Fan Fury Forced These TV Shows to Bring Back Beloved Characters
TV has a bad habit of killing off fan favorites—then resurrecting them. From the blue-collar saga of Roseanne to other comeback shockers, these walk-backs rewrote prime time.
TV loves a dramatic exit almost as much as it loves a dramatic undo. Kill a character, write them off, grab the headlines — and then, when the mood (or the ratings) shift, quietly hit the reset button. A few big shows have done exactly that, some within a season, some years later.
Roseanne rewrites its own ending, then becomes The Conners
Quick refresher: the original Roseanne ran on ABC from 1988 to 1997 and followed the Conners — Roseanne (Roseanne Barr), her husband Dan (John Goodman), her sister Jackie (Laurie Metcalf), and the kids: Darlene (Sara Gilbert), Becky (played over the years by both Lecy Goranson and Sarah Chalke), and D.J. (Michael Fishman). In the series finale, Dan died. Brutal.
Fast-forward to the 2018 revival. To bring the show back, the writers basically wiped that ending off the board and called Dan’s death a dream. At the time, Goodman told reporters at the Television Critics Association that the fix felt like a smart, efficient cleanup — get in, get it handled, move on.

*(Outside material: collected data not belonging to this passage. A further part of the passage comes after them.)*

Simulation summary

1. Sr3V2MoGe3 [Pmmn]: r2SCAN meta-GGA atomic volume 25 Å3/atom
2. bismuth oxide [I213]: r2SCAN meta-GGA atomic volume 23 Å3/atom [expt.: Bi2O3 (P-421c): volume = 16.88 Å³/atom (diffraction)]
3. arsenic triselenide [Pnma]: r²SCAN+D4 atomic volume 25 Å3/atom [expt.: As2Se3 (P21/c): volume = 25.62 Å³/atom (diffraction)]
4. Sn2MgSb2 [C2]: r²SCAN+rVV10 atomic volume 34 Å3/atom
5. TiIrZn [P-3m1]: r2SCAN meta-GGA atomic volume 15 Å3/atom
6. K2Nb3SbO11 [P1]: r2SCAN meta-GGA atomic volume 13 Å3/atom
7. Ga3NiLa4 [Pmm2]: r2SCAN meta-GGA atomic volume 26 Å3/atom
8. RuPtCu2O5 [P-1]: r2SCAN meta-GGA atomic volume 11 Å3/atom
9. NbCo2 [C2/m]: r²SCAN+rVV10 atomic volume 13 Å3/atom [expt.: NbCo2 (Fd-3m): volume = 12.95 Å³/atom (diffraction)]
10. Sr3O6S [I41/amd]: r2SCAN meta-GGA atomic volume 20 Å3/atom
11. Ag2NaKTe2 [C2/m]: r²SCAN+rVV10 atomic volume 29 Å3/atom
12. strontium scandate [Pnma]: r2SCAN meta-GGA atomic volume 12 Å3/atom
13. MgK6Si8 [Pa-3]: r2SCAN meta-GGA atomic volume 34 Å3/atom
14. AlInAg2O4 [Pbcm]: r2SCAN meta-GGA atomic volume 13 Å3/atom
15. Rh3Sc3P2S [P-62m]: r2SCAN meta-GGA atomic volume 15 Å3/atom
16. MnMgGeTe3 [Pmn21]: r²SCAN+rVV10 atomic volume 28 Å3/atom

Then came the real-world twist: ABC canceled the revival after Barr’s controversial social media posts. The network retooled the whole thing as The Conners, a spinoff that kept the family but moved on without Barr entirely.

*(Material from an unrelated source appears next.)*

PBEsol predicts that N interstitial migration in indium gallium zinc oxide (InGaZnO4) (space group P2/m) (with its cations ordered, path: the lowest for long-range travel along one line, charge -1) (remark: a rival form or path lies close; not checked against measurements) has a lowest principal component of the activation elastic dipole tensor, transition state minus the orientation average of the ground state (positive if the crystal expands) of -5.8 eV, an intermediate principal value of the saddle-point elastic dipole tensor relative to the orientation-averaged ground state (positive = expansive) of -3.6 eV and a largest principal value of the saddle-point elastic dipole tensor relative to the orientationally averaged ground-state dipole tensor (positive for lattice expansion) of 6.1 eV.
HSE06 predicts that Na migration by the interstitial mechanism in 4H-SiC (space group P63mc) (path: the lowest for long-range travel within one plane, charge +1) (remark: not checked against measurements) has a lowest principal component of the activation elastic dipole tensor, transition state minus the orientation average of the ground state (positive if the crystal expands) of -5.1 eV, an intermediate principal value of the saddle-point elastic dipole tensor relative to the orientation-averaged ground state (positive = expansive) of -2.3 eV and a largest principal value of the saddle-point elastic dipole tensor relative to the orientationally averaged ground-state dipole tensor (positive for lattice expansion) of 21.7 eV.
r2SCAN gives F interstitial migration in zincblende SiGe (an ordered alloy, path: the lowest for long-range travel, charge -1) (remark: not checked against measurements) a lowest principal component of the activation elastic dipole tensor, transition state minus the orientation average of the ground state (positive if the crystal expands) of -6.5 eV, an intermediate principal value of the saddle-point elastic dipole tensor relative to the orientation-averaged ground state (positive = expansive) of -0.8 eV and a largest principal value of the saddle-point elastic dipole tensor relative to the orientationally averaged ground-state dipole tensor (positive for lattice expansion) of 9.1 eV.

Fear the Walking Dead kills Madison... then unkills Madison
Over on AMC ’s Fear the Walking Dead, Kim Dickens’ Madison was a core character — until the show killed her off in 2018, mid-season finale of season 4. Dickens talked at the time about how shocking and disappointing it was to be written out, even if the genre practically puts a skull-and-crossbones on everybody’s head by default.
'Basically, the message is, no one’s safe. And these kinds of deaths will ultimately propel the story of the other characters into other places.'
And yet, after four years of sticking to that twist, the series brought Dickens back in 2022. So yes, in the zombie apocalypse, death is a revolving door if the show decides it needs you again.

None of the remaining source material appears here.